Read more: Why you should visit the southern states
St Augustine
Not many people know this, but America’s oldest city is not in Virginia or Massachusetts but on the east coast of Florida. Dating back to 1565, St Augustine was founded by the Spanish conquistadores on the lookout for the Fountain of Youth, leading to an almighty colonial scramble in this part of the world. The upshot was superb monuments like Castillo de San Marcos and Fort Matanzas, idiosyncratic St George Street, and a cuisine that borrows as much from Mallorcan influences as American. It is also a supremely graceful city with some of the best architecture in the state.
Palm Beach
California has Rodeo Drive, and Florida counters with Worth Avenue, the epicentre of Florida shopping chic. This city was established as a hot spot for well-to-do northerners by railroad baron Henry Flagler in 1888, and it has retained its cachet of exclusivity ever since, including Flagler’s former mansion which is now a museum. Its beachy coastline is studded with modern-day mansions, chief among them the Mar-a-Lago Club (home of a certain Mr Trump). Restaurants are equally stylish, most notably at Flagler’s mega 1926 resort, The Breakers, Florida’s answer to historic Hotel del Coronado in California.
Tampa
When it comes to mixing 19th-century heritage with contemporary sensibilities, nowhere beats the city by the bay in 2024. With both British Airways and Virgin Atlantic now offering direct flights to this west coast gem, you know it has to be an in-vogue destination, and here’s why. Its Riverwalk axis is one of the most eye-catching in Florida; it is the state’s powerhouse for craft breweries; it is fast assembling a catalogue of upscale resorts, including the unique Epicurean Hotel, which fully lives up to its gourmet name; and it boasts a captivating back-story as the ‘cigar capital of the world’.
Miami
You could be forgiven for thinking Miami is both North and South American in origin. The Latin vibe is unmistakable, fuelled by Cuban and Puerto Rican immigrants and exhibited in unabashed style in creative cuisine and glittering nightlife. But then there’s the fab beach-fringed Art Deco district, a testament to a 1930s boom, and a modern art culture so highly regarded it stages America’s annual artistic tour de force, the Art Basel show. Add in designer shopping, thrilling sports teams and the natural wonderland of the Everglades on Miami’s doorstep, and this is a multi-hued city experience indeed.

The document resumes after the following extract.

# Approximate values from a learned model for possibly hypothetical materials (not calculations)

Crystal	Symmetry	Case	Theory	Remark	(+/0) charge transition level above the VBM [eV]
perovskite lanthanum lutetium oxide	-	Zr_La	ML-HSE06 hybrid DFT	further charges may be stable	4.9
In2MoO6	P42/mnm	Nb on Mo's site	ML-DD-RSH-CAM	further charges may be stable	1.2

Read more: How to explore Wynwood, Miami’s coolest neighbourhood
Jacksonville
If you thought any of the above were Florida’s largest city, here’s another surprise – it is Jacksonville, and it’s not even close, with more than twice the metro residents to nearest contender Miami (one million to 480,000). With the largest urban park system in the US, the youngest median age of any city (36) and its own beach culture, it has largely ploughed a lone furrow in modern times, focusing on the arts, sport and its music heritage as ‘the Harlem of the South’. Its fish camp restaurant background adds another tempting string to its bow, tied up with the local seafood speciality of Mayport shrimp.